Neither have I. I’ve heard of protests and things like the kiss-ins, but not this particular campaign if there’s really any campaign to speak of.

Please take the polygamy discussion to another thread. It’s not the subject here.

Yes, we. All of us. On the left and the right. On this board, and everywhere else. Unless you never did it in the first place or have already stopped, in which case, awesome.

Um, no, that’s not quite it. In fact, it’s the opposite.

Exactly. Or, to put it another way, as a gay person it doesn’t matter to me whether you (general you) oppose SSM (or ENDA, or whatever) because of explicit hatred or for whatever other reason: the harmful effect on me is the same.

I had a devastating set of responses to Lance above, but I just saw the moderation.

Agreed.

Lance, what you’re not understanding is that a human is a black box. I don’t know what’s going on inside your head. What matters is if the black box produces bigotry.

If there are two boxes, each producing bigotry, and one is doing it because it hates gays and finds them sickening, and the other is producing bigotry because it believes that “historical marriage” is important to maintain, it doesn’t matter.

Because from the outside all we see is two little bigotry boxes chugging along producing their widgets.

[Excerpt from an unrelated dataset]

Calculated properties

orthorhombic SnSe in Pnma, ε_[010] = +2.25%, uniaxial by r²SCAN -> calculated band gap 0.90 eV; vs measured: unstrained SnSe (Pnma): band gap = 0.9 eV (indirect)
corundum-type Ga2O3, ε_biax = +3% in the (0001) plane by optB88-vdW -> calculated band gap 2.13 eV; vs measured: unstrained Ga2O3 (α, corundum, R-3c): band gap = 5.1 eV
Zr2FeSe2S2 in Cm, +1% biaxial strain in the (001) plane by LDA -> calculated band gap 0.00 eV
Ga3Al3AsP5 in P1 by HSE06@PBE -> calculated band gap 2.23 eV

It doesn’t matter what makes it work, if from the outside it’s functionally identical.

The mod is missing the point - this discussion isn’t about polygamy. That’s just an example of a type of marriage that it still banned.

I suspect you already know this, but calls to “tone down the rhetoric” were aimed at political figures, not everyday people. The over-the-top rhetoric is certainly just as common on the left. The difference is that it (mostly) doesn’t come from people the left puts into office.

I’m sure it’s clear to you that comparing (say) Sarah Palin, an opinion leader and successful fundraiser in the GOP, to some whackjob who shot up the FRC’s office is disingenuous.

I’m not sure if you can call it that, but whatever.

But what if there’s a third box that has all sorts of completely rational (even if you disagree with them) reasons?

And what about the box that produces discrimination against everyone else, like polygamists?

Okay, no. You cannot call the results of a policy “bigotry” when the motivation is not. That goes too far. That’s simply redefining bigotry to suit your opinion.

Like I said, marriage includes and excludes people. It discriminates, by definition. Every definition of marriage does that, because it is the nature of the definition. Even you have certain people you want to not be allowed to marry. Does that make your definition bigoted?

But that works in reverse too. If I have a perfectly rational, non-bigoted reason for a policy, then I can turn around and say that the other black box is ALSO not bigoted.